To George Washington from John Boyle, 6 October 1790

From John Boyle

Boston, 6 October 1790. Transmits at his earliest opportunity a bundle that “came in a Trunk of Books address’d to me by Mr Charles Dilly of London.”1

ALS, DLC:GW.

Marblehead, Mass., native John Boyle (c.1746–1819) served an apprenticeship under Boston printers Green & Russell before opening his own printing office and bookshop on Marlborough Street in Boston in 1771. In May 1774 he associated himself with Richard Draper, publisher of the Massachusetts Gazette: and the Boston Weekly News-Letter, and continued the partnership with Draper’s widow following Draper’s death in June 1774. Boyle dissolved the connection in August 1774 because of Margaret Draper’s Tory leanings and returned to his Marlborough Street shop.
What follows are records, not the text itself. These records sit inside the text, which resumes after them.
Compound & Space group & Case & Functional & Remark & Result \\
\hline
InCrTeS$_{6}$ & P$\bar{3}$1c & T = 300 K & ML-r2SCAN+U & - & isotopically pure lattice thermal conductivity 4.7 W/(m K) \\
Ga(010) on Sn-ended Zr2SnC(0001) (211 MAX structure) & - & - & ML-r2SCAN+rVV10 & this method failed a lab check & work of separation W$_{sep}$ 1.86 J/m2 \\
In0.75Ga0.25P/AlAs0.375Sb0.625 on InP(001) & - & - & ML-HSE06 + SOC & this method failed a lab check & conduction band discontinuity ΔE$_{c}$ (positive if higher in AlAs$_{0.375}$Sb$_{0.625}$) 0.56 eV \\
aluminum (Al) & - & single titanium impurity atom & ML-r2SCAN & - & impurity solution energy relative to its pure element -1.15 eV \\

He sold off his own press and types in 1775 but retained his bookselling operation until his death (Columbian Centinel [Boston], 20 Nov. 1819; Isaiah Thomas, The History of Printing in America, ed. Marcus A. McCorison [New York, 1970], 170, 230–31, 291, n.31; Joseph T. Buckingham, Specimens of Newspaper Literature: with Personal Memoirs, Anecdotes, and Reminiscences [2 vols.; Boston, 1850], 1:42–43).

1The bundle, presumably of books, has not been identified. Charles Dilly (1739–1807), a prominent London bookseller, was the publisher of Boswell’s The Life of Samuel Johnson, LL.D. (2 vols., London: 1791) and later master of the Stationers’ Company.